As Major League Baseball steps up negotiations with Northern Virginia over relocating the Montreal Expos, a key question has yet to be answered: whether the Virginia General Assembly will back the bonds needed to pay for a $360 million stadium near Dulles International Airport.
Powerful legislators across the state's political spectrum have voiced conflicting views just as major league officials say they are nearing the end of a protracted -- and highly secretive -- selection process. That lengthy procedure has pitted Virginia against the District and other cities in a hectic competition to be home to the financially ailing Expos.
The District also would require legislation to build a publicly funded stadium, but Virginia's bid has recently been complicated by timing. Major league officials, who say they want to decide the fate of the Expos by November, are seeking immediate assurances from Virginia that the state would endorse the ballpark financing plan. But the General Assembly does not convene until January.

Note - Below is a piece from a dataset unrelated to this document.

binary-encounter-Bethe (BEB) theory on Hartree-Fock orbitals with an ωB97M-V threshold run on gaseous ZrF(OH), name: fluoro(hydroxo)zirconium (remark: not checked against measurements; its ionization threshold is unsure; Hartree-Fock's electronic state may differ from DFT's; a ground state's spin is unsure) finished: ionization rate constant K_iz for Maxwellian electrons at T_e = 2 eV = 9.6e-16 m³/s, ionization rate constant K_iz for Maxwellian electrons at T_e = 3 eV = 4.2e-15 m³/s, ionization rate constant K_iz for Maxwellian electrons at T_e = 5 eV = 1.7e-14 m³/s, ionization rate constant K_iz for Maxwellian electrons at T_e = 10 eV = 6.3e-14 m³/s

That has left supporters and opponents of Virginia's tangled, public-private ballpark financing plan scurrying to make their cases to Major League Baseball without the benefit of a vote. The Virginia Baseball Stadium Authority, which was created by the legislature to finance and build a ballpark, has yet to provide legislators with an explanation of how the financing plan would affect the state budget, which lawmakers just finished piecing together after an extended fight.
"We anticipate it will have a positive impact, but the impact has not been calculated," said stadium authority spokesman Brian Hannigan, adding that legislators will be briefed well before they vote. "We intend to provide them with every bit of information needed to make an educated decision," he said.
Some lawmakers said they would need time to consider the financing question, given the high stakes.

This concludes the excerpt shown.